» Excerpted passage:
((

Children, seeking relief from the scorching sun, drowned in village ponds. What the protagonists could not have known is that they were playing out the backdrop to WWI; in a few years time the world, let alone England, would never be the same again. Through the eyes of a series of exceptional individuals; a debutante, a suffragette, a politician, a trade unionist, a butler and the Queen; Juliet Nicolson illuminates a turning point in history. With the gifts of a great storyteller she rekindles a vision of a time when the sun shone but its shadows fell on all.
Members Reviews:
Interesting but....
The author spends a great deal of her book admiring Diana Manners Cooper..."The most beautiful woman in England in 1911" which became quite tiresome. The antics she describes of the exceedingly immoral upper class sounds rather like our own time except it is now hardly confined to the wealthy and titled. The misery and privations of the poor are detailed and make understandable the push toward socialism, failure though it has proved. The writing is excellent, if somewhat repetitious...but then she covers such a lot of territory in a rapidly changing world.
When the temperature was rising
In this book and her later THE GREAT SILENCE Juliet Nicholson brings about a return to the grand social-historical narratives written by scholars and historians of half a decade ago; this book hearkens back to the similar kinds of equally readable and fascinating books by Samuel Hynes, Rupert Croft-Cooke, Leon Edel and James (now Jan) Morris from the 60s, 70s and 80s. The "perfect summer" here is 1911, when the British crown their new king and queen, George and Mary at Westminster Abbey, and when the general transport strikers initiated their great strike; the summer was also the apex of Edwardian glamor, with great costume balls held which were reigned over by the great debutante of the season, Lady Diana Manners. As in THE GREAT SILENCE Nicholson works this narrative as a series of interlocking microbiographies, focusing on characters as diverse as Queen Mary (here not yet the severe and greedy gargoyle she was to become, but a loving mother and wife and intensely shy woman); Elinor Glyn (madly in love with Lord Curzon); the Marchioness of Ripon (the woman to bring the Ballet Russes to London that year for the first time); the great Bohemian painter Augustus John; the butler Eric Horne (who would later become the author of the bestselling tell-all memoir WHAT THE BUTLER WINKED AT); and many more.

))

» Assigned task:
Using the book description and reviews about the summer of 1911, explain in one or two sentences why the reviewer who wrote "Interesting but...." finds the push toward socialism understandable.

» Data section:

((

DFT results

Q: What does DFT-LDA give for a substitutional tin impurity at the carbon site in Si₄CGe₃ in Pmm2 (1 in 4) (remark: doubtful: it includes the strain energy of another functional's geometry)?
A: The substitution energy is -0.7 eV.

Q: What does GAM give for the neutral lithium vacancy in Ca₃Li₄Si₂N₆ in C2/m (30-atom cell, from the pure elements) (remark: doubtful: it includes the strain energy of another functional's geometry)?
A: The formation energy is 1.5 eV.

Simulation summary

Formula & System & Functional & Magnetic moment within the SiCl's atomic spheres (at 17.11 fs) [μB] & Magnetic moment within the SiCl's atomic spheres (at 34.51 fs) [μB] & Magnetic moment within the SiCl's atomic spheres (at 60.19 fs) [μB] & Magnetic moment within the SiCl's atomic spheres (at 85.96 fs) [μB] & Magnetic moment within the SiCl's atomic spheres (at 114.43 fs) [μB] & Magnetic moment within the SiCl's atomic spheres (at 142.21 fs) [μB] \\
\hline
Cl-terminated Si(111) (one Cl per surface Si atom) & recoil ejection of SiCl from the surface, kick 50° from the outward normal at a random open azimuth to the group SiCl as a whole, which has 3 Si-Si bonds to the surface and whose Si lies 2.06 Å below the highest atom, 1.15 nm² cell at 0 K, one trajectory after a recoil of 8.811 eV & r²SCAN molecular dynamics & 0.00 & 0.00 & 0.00 & 0.00 & 0.00 & 0.00 \\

- cubic RhNaCs<sub>2</sub>F<sub>6</sub> [Fm-3m], +1.5% biaxial strain in the (001) plane: CHGNet 0.3.0 (machine-learned potential) energy relative to the unstrained structure 1.010 meV per atom, average in-plane stress (tensile positive) 0.598 GPa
DFT results

GaAl6BN8 (P-4m2), (001) in-plane biaxial strain of -1%
functional: DFT (PBEsol)
atomic volume: 9.8 Å3/atom

L12 Pt3Ag (Pm-3m), uniaxial [110] strain of +2%, laterally clamped
functional: optB88-vdW
remark: without LO-TO splitting
top zone-centre optical mode: 188 cm⁻¹

CaAuAs (P63mc)
functional: DFT (PBEsol)
formation energy from the elements: -0.89 eV atom⁻¹

LaGaF6 (R-3)
functional: SevenNet-l3i5 (machine-learned potential)
remark: doubtful
elastic stiffness constant C44: 60.45 GPa
Poisson's ratio (Hill): 0.346
speed of sound (longitudinal, polycrystalline): 5.934 km/s
polycrystalline transverse sound velocity: 2.878 km/s
Debye temperature (elastic): 359.6 K

In4Al2As3Sb3 (P3m1)
functional: r2SCAN meta-GGA
lattice parameter along the a axis: 4.360 Å
lattice parameter c: 21.72 Å
mass per unit volume: 5.124 g/cc
average nearest-neighbor distance ⟨dNN⟩: 2.657 Å

Sc6Al2O (Fm-3m)
functional: rev-vdW-DF2
formation energy from the elements: -0.97 eV atom⁻¹

Sc2Co3Ga (R-3m)
functional: r2SCAN meta-GGA
softest optical mode frequency at q = 0 (negative if unstable): 85.54 cm⁻¹

Al5N3As2 (R3m), keeping the Ga5N3As2 lattice
functional: mTASK
N(E) within ~0.2 eV of EF: 0.078 states/eV per atom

With HISS, we obtain for orthorhombic GeLi₂Te₃ (space group Imm2) a computed band gap of 0.88 eV.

))

» Exercise solution:
The book details the misery and privations of the poor, and the reviewer says that these make the push toward socialism understandable.